Bellows \Bel"lows\, n. sing. & pl. [OE. bely, below, belly, bellows, AS. b[ae]lg, b[ae]lig, bag, bellows, belly. Bellows is prop. a pl. and the orig. sense is bag. See Belly.] An instrument, utensil, or machine, which, by alternate expansion and contraction, or by rise and fall of the top, draws in air through a valve and expels it through a tube for various purposes, as blowing fires, ventilating mines, or filling the pipes of an organ with wind.

Bellows camera, in photography, a form of camera, which can be drawn out like an accordion or bellows.

Hydrostatic bellows. See Hydrostatic.

A pair of bellows, the ordinary household instrument for blowing fires, consisting of two nearly heart-shaped boards with handles, connected by leather, and having a valve and tube.

Bellows camera

Camera \Cam"e*ra\, n.; pl. E. Cameras, L. Camerae. [L. vault, arch, LL., chamber. See Chamber.] A chamber, or instrument having a chamber. Specifically: The camera obscura when used in photography. See Camera, and Camera obscura.

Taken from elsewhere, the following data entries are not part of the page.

* LiSc₂TaO₆ in R3, native O interstitial: ML-r2SCAN (remark: further charges may be stable) donor level (+/0) above E_v 1.21 eV
* CaC₂ in I4/mmm, Ti-for-C substitution: ML-HSE06 (remark: further charges may be stable) donor level (+/0) above E_v 2.08 eV
* GaN in F4̄3m, Si-for-Ga substitution: ML-HSE06 (remark: further charges may be stable) donor level (+/0) above E_v 2.98 eV
* Gd₂HfO₅ in Pnma, Gd-on-Hf antisite: ML-r2SCAN with HSE06 band edges (remark: further charges may be stable) donor level (+/0) above E_v 0.50 eV
* double perovskite La₂MgGeO₆, Zr-for-La substitution: ML-r2SCAN with HSE06 band edges (remark: further charges may be stable) donor level (+/0) above E_v 4.97 eV
* Na₂ZrSe₂S in C2/m, S vacancy: ML-r2SCAN+rVV10 with HSE06 band edges (remark: further charges may be stable) donor level (+/0) above E_v 1.98 eV
* SiC in R3m, B-for-C substitution: ML-HSE06 (remark: further charges may be stable) donor level (+/0) above E_v 0.17 eV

TiN(110)/single-layer InSe contact; ML-r2SCAN+rVV10; unrelaxed W_sep 2.42 J/m^2
TaN(100)/single-layer MoS2 contact; ML-r2SCAN+rVV10; unrelaxed W_sep 1.63 J/m^2
graphite/single-layer α-In2Se3 (tetrahedral In down) contact; ML-r2SCAN+rVV10; unrelaxed W_sep 0.27 J/m^2
PtTe/single-layer ZrSe3 contact; ML-r2SCAN+rVV10; unrelaxed W_sep 0.35 J/m^2
Zn(0001)/single-layer Sb2Te3 contact; ML-r2SCAN+rVV10; unrelaxed W_sep 0.49 J/m^2
V(110)/single-layer GaS contact; ML-r2SCAN+rVV10; unrelaxed W_sep 4.53 J/m^2
monolayer BiOBr on TaN(100); ML-r2SCAN+rVV10; unrelaxed W_sep 0.87 J/m^2
As(0001)/single-layer SnSe2 contact; ML-r2SCAN+rVV10; unrelaxed W_sep 0.32 J/m^2
Pt3Sn(111)/single-layer GaS contact; ML-r2SCAN+rVV10; unrelaxed W_sep 0.42 J/m^2
Os(10-10)/single-layer SnSe2 contact; ML-r2SCAN+rVV10; unrelaxed W_sep 5.81 J/m^2
Ti2CCl2/single-layer MoSSe (S side down) contact; ML-r2SCAN+rVV10; unrelaxed W_sep 0.30 J/m^2
Bi(0001)/single-layer WS2 contact; ML-r2SCAN+rVV10; unrelaxed W_sep 0.28 J/m^2
PdTe2/single-layer PdSe2 contact; ML-r2SCAN+rVV10; unrelaxed W_sep 0.30 J/m^2
monolayer GeS on Ta(111); ML-r2SCAN+rVV10; unrelaxed W_sep 5.94 J/m^2
Ta(110)/single-layer antimonene contact; ML-r2SCAN+rVV10; unrelaxed W_sep 1.82 J/m^2
Ru(10-10)/single-layer Bi2Se3 contact; ML-r2SCAN+rVV10; unrelaxed W_sep 4.36 J/m^2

Task: estimate the ML-r2SCAN+U and HSE06 result for Mn4SnH2Si4Ni2O18 (space group #2).
Answer: total IR intensity 22718 km/mol

Task: estimate the ML-r2SCAN+rVV10 and r2SCAN result for KNaCdSnS4 (space group I-4).
Answer: total IR intensity 1948 km/mol

Q: What does ML-r2SCAN+rVV10 and r2SCAN give for Na2LiSb (space group Cmcm)?
A: The total IR intensity is 770 km/mol.

Task: estimate the ML-r2SCAN and HSE06 result for Bi3Gd5O12 (space group #75).
Answer: total IR intensity 18342 km/mol

Task: estimate the ML-r2SCAN+rVV10 and r2SCAN result for Sr2Ca2Bi2Se (space group #139).
Answer: total IR intensity 1870 km/mol

Q: What does ML-r2SCAN+U and HSE06 give for YNiF5 (space group C2/c)?
A: The total IR intensity is 2107 km/mol.

Task: estimate the ML-DFT (r2SCAN) result for Ba3Ga2O5F2 (space group #2).
Answer: total IR intensity 6025 km/mol

Task: estimate the ML-DFT (r2SCAN) result for HfTl2GeB4O11 (space group #15).
Answer: total IR intensity 18031 km/mol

Machine-learning estimates (not calculations).

crystal, space group, system, method, remark, result
"a-Ba–Ta–Zr–O (18.4 at.% Ba, 11.6 at.% Ta, 7.5 at.% Zr and 62.5 at.% O)", -, -, ML-r2SCAN+rVV10, a learned potential made the glass, Young's modulus (Y) 58 GPa
La2ScZn2Ir4Pt2, "Cm, #8", "Ir–Pt antisite pair, charge: 0", ML-r²SCAN, -, formation energy of a pair of neighbouring anti-site defects -0.17 eV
Ti0.4V0.6C's room-temperature ML-estimated elastic modulus is 485 GPa.
Students should remember that ZrB has an ML-estimated Young modulus of 325 GPa.
Product: Ti0.05Nb0.95C
ML-estimated Young's modulus: 470 gigapascals
Product: BaY2Al2O7
ML-estimated modulus of elasticity: 177 GPa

Bellows camera. See under Bellows.

In camera (Law), in a judge's chamber, that is, privately; as, a judge hears testimony which is not fit for the open court in camera.

Panoramic camera, or Pantascopic camera, a photographic camera in which the lens and sensitized plate revolve so as to expose adjacent parts of the plate successively to the light, which reaches it through a narrow vertical slit; -- used in photographing broad landscapes.
--Abney.

Usage examples of "bellows camera".

About ten feet from Laurie and me, the photographer who would freeze this moment watched his composition move into being from behind a tripod and a bellows camera the size of an orange crate.

It was taken by Mary Kathleen, with my bellows camera, on the morning after we first heard Whistler speak.